Midjourney Asks Court to Force Hollywood Studios to Disclose How They Use AI

Midjourney’s latest move in its ongoing legal fight with major Hollywood studios is forcing a question that has been simmering since generative AI entered the entertainment pipeline: when companies use AI to create, transform, or accelerate creative work, what exactly do they have to disclose—and to whom?

According to the request at the center of this dispute, Midjourney is asking a court to compel three Hollywood studios to reveal details about their own AI usage. The emphasis, as described in reporting around the filing, is not on broad, public-facing statements like “we use AI tools” or “we comply with applicable law.” Instead, Midjourney is seeking what it characterizes as implementation-level information—records and specifics that could show how AI is actually being used in practice, including the mechanics of workflows, the role of particular systems, and the way outputs are produced and handled.

For studios, this kind of request can feel like a shift from debating principles to litigating process. For Midjourney, it’s a way to test claims and establish context: if one side argues that AI use is routine, controlled, or legally distinct, the other side may argue that those assertions can’t be evaluated without seeing the underlying details.

What makes this moment notable is that it reflects a broader pattern in AI-related litigation. Courts are increasingly being asked to decide not only whether AI was used, but whether the use was documented, governed, and meaningfully constrained. In other words, the legal system is moving toward “show your work”—and not just in the abstract.

The dispute itself sits at the intersection of two realities. First, Hollywood studios have adopted AI tools across many functions: marketing assets, visual effects pipelines, previsualization, translation and localization, script analysis, and internal creative ideation. Second, generative AI has created a new kind of evidentiary problem. Unlike traditional software, where inputs and transformations can often be traced through deterministic steps, generative systems can involve probabilistic outputs, model updates, third-party integrations, and human-in-the-loop decisions that vary from project to project.

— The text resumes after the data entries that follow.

Relaxed structures from a DFT study of Ta substituting for Al at the (101)[010] symmetric tilt grain boundary in θ-CuAl2

They can include metastable forms and reference structures, such as a clean host or a free molecule. Learned potentials proposed many of the starting structures, and made any amorphous part.

A periodic cell (Al63Cu32Ta), relaxed in r2SCAN:
96
Lattice="12.0028 0 0 0 12.0028 0 0 0 9.5995" pbc="T T T"
Al 2.035 0.972 -0.001
Al 5.085 2.024 0.003
Ta 0.781 3.786 0.009
Al 6.959 3.957 -0.001
Al 11.028 8.086 0.001
Cu 3.057 2.969 1.208
Cu 8.982 2.999 1.209
Cu 5.992 5.991 1.198
Cu 11.971 6.059 1.209
Cu 2.992 8.992 1.195
Cu 8.983 9.012 1.2
Cu 0 11.979 1.207
Cu 6.014 11.984 1.197
Al 2.008 5.009 2.348
Al 9.928 0.922 2.42
Al 3.987 0.954 2.403
Al 6.964 2.038 2.414
Al 0.983 2.087 2.392
Al 5.068 3.951 2.408
Al 11.09 3.986 2.395
Al 8.051 5.049 2.392
Al 3.922 6.922 2.402
Al 9.958 6.986 2.407
Al 6.949 8.041 2.402
Al 0.952 8.069 2.41
Al 5.041 9.954 2.398
Al 11.04 9.964 2.417
Al 8.04 11.04 2.401
Al 2.049 11.05 2.393
Cu 0.014 0.046 3.591
Cu 3.041 3.003 3.607
Cu 9.049 3.017 3.593
Cu 0.003 6.04 3.608
Cu 6.008 6.001 3.6
Cu 3.004 9.007 3.598
Cu 8.995 9.002 3.601
Cu 6.003 11.997 3.598
Al 2.067 0.978 4.796
Al 8.053 0.971 4.794
Al 5.091 2.05 4.797
Al 11.097 2.095 4.795
Al 1.022 4.022 4.805
Al 6.997 3.968 4.798
Al 3.959 5.055 4.798
Al 9.984 5.069 4.8
Al 8.056 6.95 4.805
Al 2.052 6.961 4.798
Al 5.035 8.032 4.799
Al 11.056 8.089 4.8
Al 0.969 9.998 4.795
Al 6.95 9.951 4.796
Al 3.947 11.057 4.796
Al 9.97 11.056 4.795
Cu 0.016 0.046 6
Cu 3.041 3.002 5.994
Cu 9.049 3.018 6.001
Cu 0.004 6.04 5.995
Cu 6.006 6.002 5.997
Cu 3.002 9.006 5.996
Cu 8.997 9.005 5.997
Cu 6.005 11.994 5.995
Al 3.983 0.948 7.192
Al 9.928 0.925 7.17
Al 6.966 2.037 7.176
Al 0.982 2.087 7.207
Al 5.067 3.952 7.191
Al 11.089 3.987 7.209
Al 8.048 5.05 7.205
Al 3.924 6.924 7.192
Al 9.955 6.987 7.194
Al 6.951 8.038 7.199
Al 0.954 8.068 7.193
Al 5.042 9.952 7.196
Al 11.042 9.965 7.178
Al 2.048 11.048 7.199
Al 8.041 11.042 7.193
Al 2.005 5.006 7.259
Cu 3.059 2.965 8.391
Cu 8.982 2.999 8.383
Cu 5.99 5.99 8.402
Cu 11.968 6.062 8.392
Cu 2.994 8.991 8.4
Cu 8.986 9.014 8.397
Cu 0 11.98 8.382
Cu 6.013 11.987 8.396
Al 8.044 0.957 9.598
Al 10.906 1.898 9.597
Al 3.914 5.014 9.598
Al 9.973 5.041 9.596
Al 2.014 6.913 9.598
Al 8.046 6.955 9.595
Al 5.038 8.034 9.596
Al 6.946 9.947 9.596
Al 0.958 9.959 9.595
Al 9.959 11.043 9.597
Al 3.953 11.053 9.595

A periodic cell (Al111Cu56Ta), relaxed in r2SCAN with the first 28 atoms held:
168
Lattice="9.0021 -3.8423 0 6.0014 7.6847 0 0 0 26.5595" pbc="T T T"
Cu 6.043 -1.487 0
Al 4.078 0.1 0
Al 10.079 0.101 0
Al 1.006 0.968 0
Al 7.007 0.969 0
Cu 3.042 2.355 0
Cu 9.043 2.356 0
Al 7.079 3.943 0
Al 13.08 3.943 0
Al 4.006 4.811 0
Al 10.007 4.811 0
Cu 6.042 6.198 0
Al 8.067 -1.391 1.569
Al 5.066 2.451 1.569
Al 11.068 2.452 1.569
Al 8.067 6.294 1.569
Cu 8.968 -3.787 1.955
Cu 5.968 0.055 1.955
Cu 11.969 0.055 1.955
Cu 8.968 3.897 1.955
Cu 8.968 -3.787 24.604
Cu 5.968 0.055 24.604
Cu 11.969 0.055 24.604
Cu 8.968 3.897 24.604
Al 8.067 -1.391 24.991
Al 5.066 2.451 24.991
Al 11.068 2.452 24.991
Al 8.067 6.294 24.991
Al 2.109 1.586 2.361
Al 8.1 1.594 2.366
Al 5.11 5.423 2.364
Al 11.099 5.433 2.364
Al 3.977 0.081 3.519
Al 9.976 0.078 3.48
Al 6.969 3.921 3.522
Al 12.971 3.929 3.488
Cu 9.009 -2.254 3.793
Cu 6.002 1.594 3.819
Cu 12.017 1.581 3.808
Cu 8.998 5.439 3.814
Al 6.965 -0.755 4.181
Al 3.965 3.078 4.186
Al 9.976 3.096 4.154
Al 6.96 6.933 4.18
Al 8.078 1.601 5.341
Al 2.05 1.6 5.378
Al 5.058 5.412 5.387
Al 11.045 5.441 5.371
Cu 9.024 -0.759 5.668
Cu 2.99 -0.737 5.706
Cu 6.023 3.06 5.738
Cu 12.031 3.079 5.673
Al 8.049 -3.092 6.008
Al 11.079 0.736 6.009
Al 5.072 0.715 6.055
Al 8.05 4.598 6.05
Al 9.986 3.104 7.191
Al 7 -0.764 7.252
Al 3.97 3.085 7.264
Al 6.961 6.937 7.254
Cu 9.082 0.789 7.506
Cu 12.01 4.575 7.545
Cu 3.017 0.754 7.613
Cu 6.009 4.572 7.614
Al 3.941 -1.611 7.898
Al 9.949 -1.574 7.93
Al 7.03 2.189 7.942
Al 12.932 2.233 7.923
Al 8.033 -3.05 9.113
Al 5.138 0.706 9.124
Al 8.033 4.613 9.139
Al 11.029 0.711 9.151
Cu 9.055 2.307 9.435
Cu 5.927 -1.658 9.467
Cu 3.085 2.216 9.499
Cu 5.977 6.114 9.472
Ta 8.116 -0.174 9.769
Al 2.057 -0.117 9.808
Al 5.096 3.736 9.837
Al 11.032 3.749 9.769
Al 6.977 2.167 10.929
Al 12.909 2.232 10.925
Al 9.985 -1.652 10.981
Al 3.888 -1.624 10.97
Cu 5.969 -0.091 11.361
Cu 3.081 3.764 11.363
Cu 9.033 3.779 11.36
Cu 6.059 7.594 11.358
Al 6.991 -2.408 11.678
Al 9.879 1.353 11.675
Al 6.915 5.21 11.747
Al 3.93 1.364 11.76
Al 7.95 -0.098 13.03
Cu 8.97 -2.36 13.331
Al 5.013 -1.019 13.322
Al 11.015 -0.979 13.324
Al 1.911 -0.114 13.297
Cu 5.948 1.46 13.343
Cu 11.924 1.482 13.275
Al 7.944 2.899 13.308
Al 13.915 2.943 13.292
Al 4.92 3.733 13.332
Al 10.904 3.738 13.305
Cu 8.946 5.32 13.325
Al 9.884 1.35 14.843
Al 6.944 -2.433 14.862
Al 3.915 1.37 14.885
Al 6.906 5.215 14.862
Cu 6.025 -0.063 15.271
Cu 3.029 3.797 15.266
Cu 9.024 3.766 15.263
Cu 6.027 7.612 15.26
Al 3.893 -1.61 15.675
Al 9.902 -1.599 15.685
Al 6.889 2.241 15.689
Al 12.9 2.251 15.671
Al 2.039 -0.09 16.811
Al 8.032 -0.099 16.816
Al 11.033 3.747 16.802
Al 5.028 3.753 16.809
Cu 5.999 -1.602 17.112
Cu 3.001 2.245 17.118
Cu 9.001 2.234 17.11
Cu 6.005 6.088 17.113
Al 8.037 -3.1 17.482
Al 5.033 0.746 17.488
Al 11.041 0.752 17.478
Al 8.037 4.583 17.473
Al 3.949 -1.602 18.668
Al 9.956 -1.6 18.664
Al 6.96 2.245 18.665
Al 12.958 2.245 18.672
Cu 2.993 0.746 19.005
Cu 8.997 0.744 18.998
Cu 5.997 4.593 18.995
Cu 11.994 4.589 18.996
Al 6.95 -0.755 19.343
Al 3.952 3.088 19.341
Al 9.95 3.09 19.336
Al 6.949 6.933 19.343
Al 8.033 -3.098 20.531
Al 5.036 0.743 20.528
Al 11.041 0.745 20.526
Al 8.039 4.586 20.527
Cu 2.989 -0.759 20.875
Cu 8.997 -0.757 20.873
Cu 5.996 3.086 20.869
Cu 11.991 3.088 20.875
Al 2.038 1.59 21.204
Al 8.038 1.589 21.199
Al 5.034 5.43 21.198
Al 11.035 5.432 21.202
Al 6.952 -0.758 22.387
Al 3.955 3.084 22.39
Al 9.954 3.084 22.392
Al 6.949 6.926 22.388
Cu 5.994 1.587 22.75
Cu 8.993 -2.253 22.752
Cu 11.995 1.587 22.751
Cu 8.991 5.432 22.755
Al 3.96 0.083 23.063
Al 9.961 0.08 23.067
Al 6.958 3.923 23.064
Al 12.96 3.921 23.068
Al 2.095 1.589 24.198
Al 8.095 1.589 24.197
Al 5.096 5.43 24.196
Al 11.096 5.432 24.195

A periodic cell (Al111Cu56Ta), relaxed in r2SCAN with the first 28 atoms held:
168
Lattice="9.0021 -3.8423 0 6.0014 7.6847 0 0 0 26.5595" pbc="T T T"
Cu 6.043 -1.487 0
Al 4.078 0.1 0
Al 10.079 0.101 0
Al 1.006 0.968 0
Al 7.007 0.969 0
Cu 3.042 2.355 0
Cu 9.043 2.356 0
Al 7.079 3.943 0
Al 13.08 3.943 0
Al 4.006 4.811 0
Al 10.007 4.811 0
Cu 6.042 6.198 0
Al 8.067 -1.391 1.569
Al 5.066 2.451 1.569
Al 11.068 2.452 1.569
Al 8.067 6.294 1.569
Cu 8.968 -3.787 1.955
Cu 5.968 0.055 1.955
Cu 11.969 0.055 1.955
Cu 8.968 3.897 1.955
Cu 8.968 -3.787 24.604
Cu 5.968 0.055 24.604
Cu 11.969 0.055 24.604
Cu 8.968 3.897 24.604
Al 8.067 -1.391 24.991
Al 5.066 2.451 24.991
Al 11.068 2.452 24.991
Al 8.067 6.294 24.991
Al 2.096 1.59 2.372
Al 8.104 1.587 2.371
Al 5.101 5.429 2.37
Al 11.105 5.426 2.373
Al 3.964 0.082 3.513
Al 9.967 0.08 3.52
Al 6.967 3.922 3.507
Al 12.972 3.917 3.516
Cu 9 -2.256 3.824
Cu 6.002 1.585 3.816
Cu 12.003 1.588 3.817
Cu 9.004 5.431 3.818
Al 6.958 -0.76 4.18
Al 3.958 3.082 4.176
Al 9.96 3.081 4.179
Al 6.957 6.923 4.181
Al 2.049 1.593 5.38
Al 8.05 1.584 5.376
Al 5.049 5.427 5.367
Al 11.053 5.429 5.373
Cu 3 -0.759 5.714
Cu 9 -0.767 5.722
Cu 6.001 3.08 5.702
Cu 11.999 3.072 5.717
Al 8.051 4.577 6.042
Al 8.052 -3.112 6.052
Al 5.05 0.744 6.056
Al 11.049 0.73 6.05
Al 3.951 3.083 7.25
Al 9.959 3.079 7.25
Al 6.962 6.919 7.246
Al 6.954 -0.757 7.253
Cu 3.005 0.748 7.596
Cu 9.002 0.729 7.599
Cu 6 4.569 7.583
Cu 12.015 4.584 7.584
Al 3.975 -1.598 7.913
Al 9.96 -1.611 7.935
Al 6.963 2.232 7.916
Al 12.96 2.226 7.929
Al 8.045 -3.128 9.132
Al 5.041 0.749 9.141
Al 11.04 0.741 9.145
Al 8.081 4.572 9.086
Cu 6.016 -1.603 9.471
Cu 2.989 2.239 9.492
Cu 9.015 2.232 9.463
Cu 6.033 6.04 9.464
Al 2.051 -0.11 9.783
Al 8.046 -0.101 9.842
Al 5.062 3.709 9.793
Al 11.063 3.744 9.782
Al 3.928 -1.593 10.941
Al 12.925 2.251 10.927
Al 9.895 -1.623 10.971
Al 6.961 2.205 10.963
Cu 6.02 -0.063 11.33
Cu 3.067 3.782 11.327
Cu 9.079 3.775 11.304
Cu 6.069 7.556 11.31
Al 7.054 -2.403 11.723
Al 9.92 1.353 11.734
Al 7.009 5.162 11.691
Al 3.896 1.381 11.754
Cu 9.059 -2.516 13.283
Al 5.152 -1.086 13.287
Al 10.897 -0.811 13.285
Al 1.997 -0.194 13.293
Ta 8.055 -0.116 13.339
Cu 5.923 1.493 13.288
Cu 12.032 1.493 13.283
Al 8.117 2.781 13.284
Al 4.905 3.705 13.297
Al 11.002 3.709 13.279
Cu 9.037 5.266 13.287
Al 5.147 6.568 13.281
Al 3.887 1.378 14.818
Al 9.942 1.372 14.837
Al 7.045 -2.421 14.863
Al 7.002 5.154 14.876
Cu 3.068 3.784 15.245
Cu 5.999 -0.06 15.253
Cu 9.077 3.78 15.267
Cu 6.065 7.55 15.258
Al 3.921 -1.588 15.631
Al 9.891 -1.629 15.59
Al 6.963 2.207 15.602
Al 12.926 2.256 15.639
Al 8.039 -0.106 16.707
Al 2.047 -0.109 16.782
Al 5.064 3.708 16.769
Al 11.062 3.749 16.785
Cu 6.01 -1.604 17.102
Cu 2.982 2.241 17.076
Cu 9.018 2.234 17.104
Cu 6.03 6.038 17.103
Al 8.036 -3.132 17.437
Al 5.033 0.745 17.441
Al 11.044 0.745 17.429
Al 8.074 4.571 17.481
Al 9.955 -1.615 18.631
Al 12.965 2.231 18.639
Al 3.972 -1.602 18.656
Al 6.966 2.232 18.651
Cu 3 0.745 18.968
Cu 9 0.726 18.958
Cu 5.997 4.567 18.981
Cu 12.009 4.583 18.984
Al 6.954 -0.758 19.309
Al 3.954 3.078 19.314
Al 9.958 3.082 19.319
Al 6.963 6.916 19.318
Al 8.045 -3.107 20.508
Al 5.045 0.74 20.506
Al 11.045 0.732 20.513
Al 8.048 4.577 20.521
Cu 8.999 -0.766 20.84
Cu 12 3.073 20.85
Cu 2.998 -0.757 20.853
Cu 6 3.08 20.863
Al 2.044 1.588 21.183
Al 8.046 1.581 21.183
Al 5.048 5.429 21.195
Al 11.045 5.427 21.189
Al 6.958 -0.761 22.378
Al 3.96 3.083 22.386
Al 9.96 3.081 22.382
Al 6.961 6.924 22.382
Cu 8.997 -2.256 22.737
Cu 5.999 1.584 22.743
Cu 12.002 1.586 22.744
Cu 9.003 5.43 22.744
Al 9.963 0.08 23.046
Al 3.959 0.082 23.053
Al 6.967 3.92 23.058
Al 12.968 3.917 23.051
Al 2.095 1.586 24.191
Al 8.102 1.584 24.19
Al 5.101 5.426 24.192
Al 11.104 5.426 24.192

A periodic cell (Al111Cu56Ta), relaxed in r2SCAN with the first 28 atoms held:
168
Lattice="9.0021 -3.8423 0 6.0014 7.6847 0 0 0 26.5595" pbc="T T T"
Cu 6.043 -1.487 0
Al 4.078 0.1 0
Al 10.079 0.101 0
Al 1.006 0.968 0
Al 7.007 0.969 0
Cu 3.042 2.355 0
Cu 9.043 2.356 0
Al 7.079 3.943 0
Al 13.08 3.943 0
Al 4.006 4.811 0
Al 10.007 4.811 0
Cu 6.042 6.198 0
Al 8.067 -1.391 1.569
Al 5.066 2.451 1.569
Al 11.068 2.452 1.569
Al 8.067 6.294 1.569
Cu 8.968 -3.787 1.955
Cu 5.968 0.055 1.955
Cu 11.969 0.055 1.955
Cu 8.968 3.897 1.955
Cu 8.968 -3.787 24.604
Cu 5.968 0.055 24.604
Cu 11.969 0.055 24.604
Cu 8.968 3.897 24.604
Al 8.067 -1.391 24.991
Al 5.066 2.451 24.991
Al 11.068 2.452 24.991
Al 8.067 6.294 24.991
Al 2.102 1.589 2.364
Al 8.104 1.587 2.361
Al 5.101 5.431 2.361
Al 11.105 5.432 2.362
Al 3.967 0.082 3.491
Al 9.97 0.086 3.504
Al 6.968 3.924 3.492
Al 12.971 3.927 3.504
Cu 9.005 -2.249 3.808
Cu 6.007 1.589 3.804
Cu 12.004 1.592 3.807
Cu 9.003 5.429 3.8
Al 6.964 -0.755 4.17
Al 3.96 3.081 4.168
Al 9.963 3.086 4.166
Al 6.958 6.925 4.17
Al 2.05 1.588 5.35
Al 5.051 5.432 5.349
Al 11.054 5.436 5.348
Al 8.055 1.593 5.355
Cu 3.008 -0.766 5.679
Cu 9.011 -0.755 5.699
Cu 6.012 3.081 5.68
Cu 12.003 3.092 5.691
Al 8.049 -3.094 6.03
Al 5.058 0.738 6.022
Al 11.054 0.753 6.039
Al 8.061 4.579 6.028
Al 6.96 -0.75 7.223
Al 3.972 3.08 7.194
Al 9.965 3.088 7.239
Al 6.968 6.931 7.199
Cu 3.012 0.749 7.538
Cu 6.02 4.578 7.549
Cu 9.008 0.76 7.564
Cu 12.007 4.598 7.564
Al 3.953 -1.598 7.892
Al 9.972 -1.593 7.909
Al 6.96 2.228 7.908
Al 12.992 2.258 7.869
Al 8.045 -3.082 9.1
Al 5.031 0.752 9.105
Al 11.092 0.78 9.06
Al 8.057 4.566 9.092
Cu 5.975 -1.587 9.442
Cu 3.014 2.255 9.424
Cu 6.03 6.086 9.416
Cu 9.028 2.214 9.49
Al 2.037 -0.093 9.712
Al 8.005 -0.097 9.733
Al 5.067 3.746 9.718
Al 11.028 3.767 9.766
Al 3.88 -1.587 10.917
Al 9.889 -1.625 10.852
Al 6.903 2.226 10.915
Al 12.934 2.263 10.85
Cu 6.022 -0.075 11.326
Cu 3.114 3.831 11.252
Cu 9.027 3.767 11.333
Cu 6.013 7.59 11.292
Al 6.845 -2.538 11.663
Al 9.948 1.316 11.723
Al 3.883 1.394 11.703
Al 6.915 5.211 11.675
Cu 8.792 -2.505 13.281
Al 5.047 -1.054 13.284
Ta 10.921 -0.988 13.283
Al 7.993 -0.189 13.296
Al 1.881 -0.058 13.284
Cu 5.996 1.424 13.284
Cu 11.974 1.519 13.282
Al 14.026 2.781 13.28
Al 7.926 2.938 13.283
Al 4.876 3.689 13.285
Al 10.856 3.73 13.291
Cu 8.916 5.368 13.287
Al 9.951 1.315 14.848
Al 6.847 -2.541 14.908
Al 3.874 1.385 14.858
Al 6.913 5.207 14.895
Cu 6.021 -0.072 15.244
Cu 9.024 3.767 15.237
Cu 3.114 3.834 15.31
Cu 6.007 7.592 15.275
Al 3.878 -1.582 15.648
Al 9.882 -1.621 15.707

That variability is precisely why disclosure requests matter. If a studio says it uses AI responsibly, the opposing party may argue that responsibility isn’t something you can infer from a policy statement. It’s something you can evaluate by looking at how the tool was configured, what data was fed into it, what safeguards were applied, and how outputs were reviewed before they reached any final deliverable.

Midjourney’s request, as framed in the reporting, targets “implementation details.” That phrase is doing a lot of work. It suggests that Midjourney wants more than a list of tools. It wants the operational layer: how AI was integrated into production workflows, what steps were taken to manage risk, and what documentation exists to support claims about compliance or originality.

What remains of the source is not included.